January 3, 2008 at 3:56 am
Does anyone have a solution which will allow them to query a number of databases on a number of remote servers (assuming identical schema on each), and pump the results into either a new or existing table on another server/database?
We have the requirement to pull data from many (150+) remote SQL Servers and store it locally for reporting purposes.
Any thoughts?
January 4, 2008 at 7:50 am
One method would be to build 150+ Linked Servers from your centralized SQL Server machine, that uses dynamic SQL to run the same query/stored procedure against all of your 150+ databases. The dynamic sql would run the same query, just changing the FROM clause to "point" to each database as it is executed.

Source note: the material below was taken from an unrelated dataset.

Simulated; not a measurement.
{"formula": "BaBiO3", "space_group": "R3", "property": "orbital make-up of the electronic states", "method": {"name": "r²SCAN, with Löwdin's projections of the states", "program": "our DFT code", "known_error": "In our tests on 61 crystals, our DFT code and VASP agreed within 0.05 eV on a centre and 1 point on a share nine times in ten, but another choice of orbitals often changes a share by 10 to 60% of itself, and typically moves a centre by 0.1 eV, or by 0.3 for an early metal's d and 0.7 for a metal's p."}, "notes": ["Our DFT code projects the states on free atoms' orbitals, made orthogonal by Löwdin's method, and our own script averages over energy, so counts and shares are approximate.", "A shell's centre is the mean energy of the middle 80% of its filled states, over all its element's atoms, and its marks are the means around their 10% and 90% points. Its count includes its share of the bonds, so a formally empty shell has one too.", "What a shell has below the lowest energy that is counted, as in the 2s bands of N, O and F, is left out, so its count can be short.", "Energies are from the valence-band top, and states are counted down to −12 eV, or −17 for Ba 5p and Bi 6s. A shell may have gaps between its marks, so its centre is a mean and needn't be a level. Weight in a distant band can pull a mark far out, and the centre too.", "The shares of the highest filled and the lowest empty state are means over any states that are degenerate with them. Those within 0.3 eV can differ, since a flatter band nearby can outweigh that state.", "The rest of the states lies in shells that aren't named, such as most elements' outer s, or in no orbital, as between the atoms. Most metals' empty p shells aren't projected on, so their neighbours' counts and shares take in part of that weight.", "The empty d shell of Ba is projected on for the shares, and not for the counts.", "The d shell of Ba is wide enough to take in part of the neighbours' states, so its weight in the filled states can be too high.", "These states are calculated without spin–orbit coupling, which would split Ba 5p and Bi 6p.", "The remaining notes are on the crystal's structure and ground state.", "The gap in r²SCAN is typically 20 to 30% too narrow, by our tests."], "caution": "The crystal's structure or ground state is in some doubt; see the notes after the results.", "values": {"filled_shells": {"Ba 5p": {"electrons_per_atom": 5.9, "centre_eV": -11.31, "lower_mark_eV": -11.7, "upper_mark_eV": -10.1}, "Bi 6s": {"electrons_per_atom": 1.4, "centre_eV": -8.76, "lower_mark_eV": -10.2, "upper_mark_eV": -2.8}, "Bi 6p": {"electrons_per_atom": 1.2, "centre_eV": -3.82, "lower_mark_eV": -4.6, "upper_mark_eV": -2.6}, "O 2p": {"electrons_per_atom": 5.1, "centre_eV": -2.22, "lower_mark_eV": -5.0, "upper_mark_eV": -1.0}}, "shares_within_0.3_eV_of_the_valence_band_top_percent": {"O 2p": 76, "Bi 6s": 16, "Ba 5d": 3, "the rest": 4}, "shares_within_0.3_eV_of_the_conduction_band_bottom_percent": {"O 2p": 56, "Bi 6s": 29, "Ba 5d": 6, "Bi 6p": 2, "the rest": 7}, "shares_of_the_highest_filled_state_percent": {"O 2p": 75, "Bi 6s": 18, "Ba 5d": 3, "Bi 6p": 1, "the rest": 3}, "shares_of_the_lowest_empty_state_percent": {"O 2p": 54, "Bi 6s": 29, "Ba 5d": 10, "Bi 6p": 1, "the rest": 6}}, "structure": {"cell": {"a": 6.119, "c": 16.812}, "sites": [["Ba", "3a", 0, 0, 0], ["Ba", "3a", 0, 0, 0.2595], ["Bi", "3a", 0, 0, 0.4737], ["Bi", "3a", 0, 0, 0.7827], ["O", "9b", 0.0659, 0.3884, 0.5281], ["O", "9b", 0.0804, 0.7446, 0.3841]], "relaxed_in": "r²SCAN", "starting_structure": "a calculated one from the Alexandria database"}, "ground_state": {"method": "r²SCAN", "program": "our DFT code", "energy_above_hull_meV_per_atom": 91, "magnetic_order": "none"}, "notes_on_the_results": {"notes": ["The highest energy at which Ba 5p holds most of the states is −10.87 eV, and the next band begins 0.75 eV above that.", "The remaining notes are on the crystal's structure and ground state.", "The crystal lies 91 meV per atom above another structure of this formula, a measured one (COD 2100570) in space group C2/m."]}, "run_times": {"this_property": ["Our DFT code, r²SCAN single point with density of states, 2 runs (10 atoms, 5×5×5 k-mesh, 11×11×11 k-mesh for the density of states): 17 to 27 s each on 16 vCPUs.", "Of these, the runs added for the analysis of the shells (methods run: r²SCAN) used 4.5 vCPU-minutes.", "Of these, the runs added for the analysis of the band edges (methods run: r²SCAN) used 7.2 vCPU-minutes.", "A calculation may also rest on runs that weren't added for it."]}}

Depending on your needs you can write the results to one large table or split up the writes to many tables however you need.
Happy T-SQLing!
"Key"
MCITP: DBA, MCSE, MCTS: SQL 2005, OCP
January 4, 2008 at 9:24 am
Another method is to use a lookup table. This is helpful especially if you have a multi-customer environment where you have to be selective in the databases to be included in queries. The lookup table contains server and database names, along with additional flag columns to determine query selectivity. Maintenance is the only drawback to this.
I think the challenging part will be performance and how fast you can query data and pull it into your reporting table. I was faced with this same issue and found performance came to a crawl when trying to insert directly from source database to reporting table. I ended up creating a staging table, identical to reporting table, in each source database, inserted data into staging table, then used SSIS (or DTS if on 2000) to pump data into reporting table. It wasn't pretty, but was a lot faster and got the job done.
January 22, 2008 at 12:38 pm
If you have the option of using replication, create a "Data Mart" as Microsoft and others call them. Your local server will consist of a database that is the subscriber of all of the servers and the distributer. It will pull all the data into the one local database presuming all the other systems are publishers.